Compositions and methods for improving proppant pack permeability and fracture conductivity in a subterranean well
Abstract
The present invention relates to enhancing fluid flow from subterranean formations. More particularly, this invention relates to providing improved proppant matrixes within fractures in a subterranean formation. An example of the methods of increasing the conductivity of a fracture in a subterranean formation comprises the steps of providing a fracturing treatment fluid comprising a proppant composition, the proppant composition comprising proppant particulates and a degradable material capable of undergoing an irreversible degradation downhole; introducing the proppant composition to the fracture; and allowing the proppant composition to form a proppant matrix having voids in the fracture.
Claims
exact text as granted — not AI-modifiedWhat is claimed is:
1. A method of increasing the conductivity of a fracture in a subterranean formation comprising the steps of:
providing a fracturing treatment fluid comprising a proppant composition, the proppant composition comprising proppant particulates and a degradable material that comprises one or more poly(orthoesters);
introducing the proppant composition to the fracture; and
allowing the proppant composition to form a proppant matrix having voids in the fracture.
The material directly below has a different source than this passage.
magnesium beryllium cadmium telluride Mg4BeCdTe6 (space group No. 8)
functional: DFT-LDA
remark: doubtful: it includes the strain energy of another functional's geometry
E_mix (ref. Be5CdTe6 and Mg5CdTe6, both P31m): 13.51 meV atom⁻¹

2. The method of claim 1 wherein the proppant particulates are selected from the group consisting of sand, walnut hulls, man-made proppant particulates and combinations thereof.
3. The method of claim 1 wherein the proppant particulates have a size of about 10 to about 60 US mesh.
4. The method of claim 1 wherein the proppant composition further comprises a curable resin, a tackifying agent, or both.
5. The method of claim 4 wherein the curable resin is selected from the group consisting of epoxies, furans, phenolics, furfuryl aldehydes, furfuryl alcohols, and combinations thereof.
6. The method of claim 1 wherein the proppant composition comprises interlocking proppant particulates.
7. The method of claim 1 wherein the degradable material further comprises a degradable polymer or a dehydrated salt.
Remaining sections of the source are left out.